Lygon Street is a famous street in Australia known as being the heart of Italian immigration in post WWII Australia when the country opened up its doors to European immigrants. To call it Little Italy would be an understatement, and this documentary is all about the story of how Lygon Street came to be and how it affected the people around it. The film is a look into how cultures meld and people grow to completely transform a country’s way of living. The eclectic score was composed by Asher Pope, and boy what a wonderful little gem this one is.

I think this score is an absolutely wonderful reflection of the story being told by this documentary. The story is about how Italian immigrants influenced life in Melbourne, Australia. Now we have an Australian composer who has written a wonderful Italian influenced score to accompany the story. In fact I find that to be incredibly poetic. The music feels organic, it feels alive and it fuels the energy of the story. It’s Italian folk inspired with a jazzy band feel. At times you feel like you are immersed in a room full of people and their history, while at times you are locked into the narrative with some beautiful passages. The narrative is very apparent in the music, and Pope does a commendable job of reflecting the story in the music. There is some really genuine emotion in the last few tracks that left me wanting more and wishing there was more than the 30-minutes here. Even if the score is short, it doesn't make it incomplete. There is a wonderful story here worth listening to. Asher Pope is a composer worth discovering too, as his music here is supremely impressive and engrossing.

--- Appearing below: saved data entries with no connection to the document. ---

Relaxed structures: Fe5Ni3

Biaxial strain was applied to Fe5Ni3 in the (001) plane. Positive strain is tensile. Indices refer to the conventional cell of the ordered crystal (C222). On the cubic axes of the simpler crystal in which Fe and Ni aren't told apart, (001) is of the type {110}. The atoms and the rest of the lattice relaxed, so that the only stress is the imposed one.

Fe5Ni3 (C222), -1% biaxial strain in the (001) plane, spin-polarized, relaxed in PBEsol (VASP):
{"group": "C222", "cell": {"a": 4.879, "b": 7.104, "c": 4.98}, "sites": [["Fe", "2a", 0, 0, 0], ["Fe", "2c", 0, 0.5, 0.5], ["Fe", "2d", 0, 0, 0.5], ["Fe", "4k", 0.25, 0.25, 0.7591], ["Ni", "2b", 0, 0.5, 0], ["Ni", "4k", 0.25, 0.25, 0.2517]]}

Fe5Ni3 (C222), +1% biaxial strain in the (001) plane, spin-polarized, relaxed in PBEsol (VASP):
{"group": "C222", "cell": {"a": 4.978, "b": 7.247, "c": 4.907}, "sites": [["Fe", "2a", 0, 0, 0], ["Fe", "2c", 0, 0.5, 0.5], ["Fe", "2d", 0, 0, 0.5], ["Fe", "4k", 0.25, 0.25, 0.759], ["Ni", "2b", 0, 0.5, 0], ["Ni", "4k", 0.25, 0.25, 0.252]]}

Fe5Ni3 (C222), +2% biaxial strain in the (001) plane, spin-polarized, relaxed in PBEsol (VASP):
{"group": "C222", "cell": {"a": 5.027, "b": 7.319, "c": 4.874}, "sites": [["Fe", "2a", 0, 0, 0], ["Fe", "2c", 0, 0.5, 0.5], ["Fe", "2d", 0, 0, 0.5], ["Fe", "4k", 0.25, 0.25, 0.759], ["Ni", "2b", 0, 0.5, 0], ["Ni", "4k", 0.25, 0.25, 0.2523]]}

Fe5Ni3 (C222), +2% biaxial strain in the (001) plane, other dimensions held, spin-polarized, relaxed in PBEsol (VASP):
{"group": "C222", "cell": {"a": 5.027, "b": 7.319, "c": 4.942}, "sites": [["Fe", "2a", 0, 0, 0], ["Fe", "2c", 0, 0.5, 0.5], ["Fe", "2d", 0, 0, 0.5], ["Fe", "4k", 0.25, 0.25, 0.7595], ["Ni", "2b", 0, 0.5, 0], ["Ni", "4k", 0.25, 0.25, 0.2521]]}

Relaxed point defects in ScBi2O4Br (P4/mmm)

Each is one defect in a periodic cell, named by the atoms that it adds and removes. Nearby atoms may have rearranged, and its site needn't be the most stable one. Unless it was free, the lattice is the bulk crystal's, which may come from another functional.

Pb in place of one Bi atom (Bi15Br8O32PbSc8, charge +1), loosely relaxed in r2SCAN:
64
Lattice="-7.564 -7.564 0 7.564 -7.564 0 0 -7.564 9.2074" pbc="T T T"
Sc -3.781 -11.349 0.02
Sc -0.037 -11.316 0.024
Sc 3.811 -11.312 0.026
Sc -3.754 -7.599 0.026
Sc 0.004 -7.564 0.01
Sc 3.783 -7.564 0.019
Sc 7.529 -7.594 0.024
Sc 0.004 -3.784 0.01
O -0.021 -13.237 1.283
O -1.893 -11.342 1.297
O 1.895 -11.324 1.283
O -3.776 -9.456 1.301
O 0.001 -9.453 1.29
O 3.79 -9.454 1.3
O -5.669 -7.586 1.285
O -1.891 -7.565 1.296
O 1.895 -7.563 1.285
O 5.673 -7.569 1.297
O -3.763 -5.673 1.285
O 0.005 -5.674 1.286
O 3.786 -5.674 1.287
O -1.889 -3.781 1.295
O 1.895 -3.784 1.286
O 0.002 -1.893 1.29
Pb 1.88 -13.236 2.364
Bi -1.884 -9.454 2.449
Bi 5.681 -9.458 2.449
Bi 1.893 -9.438 2.449
Bi -1.864 -5.673 2.45
Bi 1.894 -5.674 2.441
Bi -1.9 -13.238 2.451
Bi -5.672 -9.473 2.452
Br 0.048 -15.078 4.529
Br 3.741 -15.089 4.543
Br 0.053 -11.396 4.527
Br 3.739 -11.386 4.541
Br -0.002 -18.912 4.626
Br -3.78 -15.118 4.638
Br -3.78 -11.355 4.638
Br -0.002 -7.573 4.629
Bi -1.899 -17.019 6.786
Bi 1.887 -17.024 6.797
Bi -1.897 -13.238 6.798
Bi 1.89 -13.239 6.797
Bi 5.67 -13.238 6.799
Bi -1.899 -9.458 6.786
Bi 1.887 -9.454 6.798
Bi -5.679 -13.237 6.86
O -1.897 -18.903 7.94
O -3.782 -17.019 7.944
O -0.011 -17.014 7.935
O 3.783 -17.022 7.943
O -1.893 -15.132 7.944
O 1.889 -15.133 7.938
O 5.668 -15.137 7.94
O -0.005 -13.239 7.936
O 3.782 -13.239 7.94
O -1.893 -11.345 7.944
O 1.89 -11.344 7.938
O -0.011 -9.463 7.936
O -0.017 -20.802 7.981
O 1.882 -18.902 7.981
O -5.681 -15.137 7.981
O -3.78 -13.238 7.978
Relaxed crystal structures

InGa3Sb4 (P-43m), relaxed in r2SCAN:
{"group": "P-43m", "cell": {"a": 6.242}, "sites": [["In", "1a", 0, 0, 0], ["Ga", "3c", 0, 0.5, 0.5], ["Sb", "4e", 0.2581, 0.2581, 0.2581]]}

Hf2Pt2InSb (I-42d), relaxed in r2SCAN:
{"group": "I-42d", "cell": {"a": 6.342, "c": 12.727}, "sites": [["In", "4a", 0, 0, 0], ["Sb", "4b", 0, 0, 0.5], ["Hf", "8c", 0, 0, 0.2451], ["Pt", "8d", 0.2553, 0.25, 0.125]]}

Ta2Ir2InSb (I-42d), relaxed in r2SCAN:
{"group": "I-42d", "cell": {"a": 6.189, "c": 12.403}, "sites": [["In", "4a", 0, 0, 0], ["Sb", "4b", 0, 0, 0.5], ["Ta", "8c", 0, 0, 0.2462], ["Ir", "8d", 0.2588, 0.25, 0.125]]}

Hf2Pt2InAs (I-42d), relaxed in r2SCAN:
{"group": "I-42d", "cell": {"a": 6.231, "c": 12.586}, "sites": [["In", "4a", 0, 0, 0], ["As", "4b", 0, 0, 0.5], ["Hf", "8c", 0, 0, 0.2458], ["Pt", "8d", 0.2613, 0.25, 0.125]]}

LiInSi (F-43m), relaxed in r2SCAN:
{"group": "F-43m", "cell": {"a": 6.233}, "sites": [["In", "4a", 0, 0, 0], ["Li", "4b", 0.5, 0.5, 0.5], ["Si", "4c", 0.25, 0.25, 0.25]]}

Li2In3Si2Sb (Imm2), relaxed in r2SCAN:
{"group": "Imm2", "cell": {"a": 13.521, "b": 4.455, "c": 6.343}, "sites": [["Sb", "2a", 0, 0, 0], ["Si", "4c", 0.3326, 0, 0.009], ["In", "2b", 0, 0.5, 0.2899], ["In", "4c", 0.177, 0, 0.7438], ["Li", "4c", 0.1707, 0, 0.2629]]}

Li2In3Si2As (Imm2), relaxed in r2SCAN:
{"group": "Imm2", "cell": {"a": 13.145, "b": 4.4, "c": 6.197}, "sites": [["As", "2a", 0, 0, 0], ["Si", "4c", 0.3338, 0, 0.0018], ["In", "2b", 0, 0.5, 0.2608], ["In", "4c", 0.1686, 0, 0.7438], ["Li", "4c", 0.1664, 0, 0.2489]]}

Li2In2AlGe2As (Imm2), relaxed in r2SCANh:
{"group": "Imm2", "cell": {"a": 12.908, "b": 4.341, "c": 6.126}, "sites": [["As", "2a", 0, 0, 0], ["Ge", "4c", 0.342, 0, 0.9673], ["Al", "2b", 0, 0.5, 0.2293], ["In", "4c", 0.1641, 0, 0.7211], ["Li", "4c", 0.1721, 0, 0.2224]]}

Li2In2AlGe2As (Imm2), relaxed in r2SCAN:
{"group": "Imm2", "cell": {"a": 12.932, "b": 4.347, "c": 6.153}, "sites": [["As", "2a", 0, 0, 0], ["Ge", "4c", 0.342, 0, 0.967], ["Al", "2b", 0, 0.5, 0.2292], ["In", "4c", 0.1641, 0, 0.721], ["Li", "4c", 0.1723, 0, 0.2223]]}

Li2In2AlGe2As (Cc), relaxed in r2SCAN:
{"group": "Cc", "cell": {"a": 7.51, "b": 12.932, "c": 7.525, "beta": 109.07}, "sites": [["As", "4a", 0.985, 0.0735, 0.985], ["Ge", "4a", 0.0084, 0.416, 0.0114], ["Ge", "4a", 0.9905, 0.7609, 0.0081], ["Al", "4a", 0.3684, 0.42, 0.124], ["In", "4a", 0.3713, 0.0833, 0.1342], ["In", "4a", 0.3682, 0.7482, 0.1315], ["Li", "4a", 0.613, 0.0882, 0.8812], ["Li", "4a", 0.6176, 0.7461, 0.8805]]}

Li2In2AlGe2As (Cmc21), relaxed in r2SCAN:
{"group": "Cmc2_1", "cell": {"a": 12.967, "b": 7.459, "c": 7.084}, "sites": [["As", "4a", 0, 0.3566, 0.36], ["Ge", "8b", 0.339, 0.3206, 0.3921], ["Al", "4a", 0, 0.3289, -0.0005], ["In", "8b", 0.3424, 0.3405, 0.01], ["Li", "8b", 0.3229, -0.007, 0.2438]]}
Relaxed point defects in Mg2Ir5GeB2 (P4/mbm)

Each is one defect in a periodic cell, named by the atoms that it adds and removes. Nearby atoms may have rearranged, and its site needn't be the most stable one. Unless it was free, the lattice is the bulk crystal's, which may come from another functional.

One interstitial H atom (B12Ge6HIr30Mg12), relaxed in r2SCAN with the lattice free:
61
Lattice="0 0 8.7716 9.4138 0.0033 0 0.0033 9.424 0" pbc="T T T"
Ir 7.435 0.685 1.452
Ir 0.71 1.988 1.452
Ir 5.403 2.692 1.452
Ir 2.712 3.974 1.452
Ir 0.019 4.691 1.452
Ir 6.733 5.396 1.452
H 2.687 5.7 1.452
Ir 4.05 6.735 1.452
Ir 8.759 7.406 1.452
Ir 2.044 8.751 1.452
Ir 4.753 9.407 1.452
B 5.913 1.169 2.916
Mg 3.086 1.622 2.922
Mg 7.789 3.05 2.915
B 1.186 3.512 2.929
Ge 4.757 4.688 2.935
B 8.26 5.883 2.917
Mg 6.395 7.773 2.92
B 3.551 8.253 2.93
Ge 0.025 9.416 2.914
Mg 1.581 6.431 2.973
Ir 7.435 0.675 4.377
Ir 0.708 1.997 4.382
Ir 5.415 2.685 4.379
Ir 2.726 4.015 4.371
Ir 0.023 4.7 4.377
Ir 6.74 5.39 4.379
Ir 4.044 6.709 4.37
Ir 8.753 7.41 4.382
Ir 2.035 8.742 4.384
Ir 4.741 9.409 4.379
B 5.917 1.166 5.838
Mg 3.092 1.648 5.838
Mg 7.789 3.054 5.838
B 1.208 3.522 5.838
Ge 4.731 4.701 5.838
B 8.262 5.885 5.838
Mg 1.686 6.34 5.838
Mg 6.372 7.758 5.838
B 3.562 8.23 5.838
Ge 0.022 9.414 5.838
Ir 7.435 0.675 7.298
Ir 0.708 1.997 7.294
Ir 5.415 2.685 7.297
Ir 2.726 4.015 7.305
Ir 0.023 4.7 7.299
Ir 6.74 5.39 7.297
Ir 4.044 6.709 7.305
Ir 8.753 7.41 7.293
Ir 2.035 8.742 7.292
Ir 4.741 9.409 7.296
B 1.186 3.512 8.747
Ge 4.757 4.688 8.741
Mg 1.581 6.431 8.702
B 3.551 8.253 8.746
B 5.913 1.169 8.759
Mg 3.086 1.622 8.753
Mg 7.789 3.05 8.76
B 8.26 5.883 8.759
Mg 6.395 7.773 8.755
Ge 0.025 9.416 8.761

The entire score was practically done by Pope himself except with some featured saxophone from Melbourne musician Emilia Wilmot. Lygon Street: Si Parla Italiano is a documentary about cultures melding and growing together. It celebrates the beauty of people, customs and ways of life. As well as the conflicts that come with integration. The music is a true reflection of the story and is wonderfully approached and executed. Little gems like this are always a true pleasure to discover and I hope you seek this one out as well.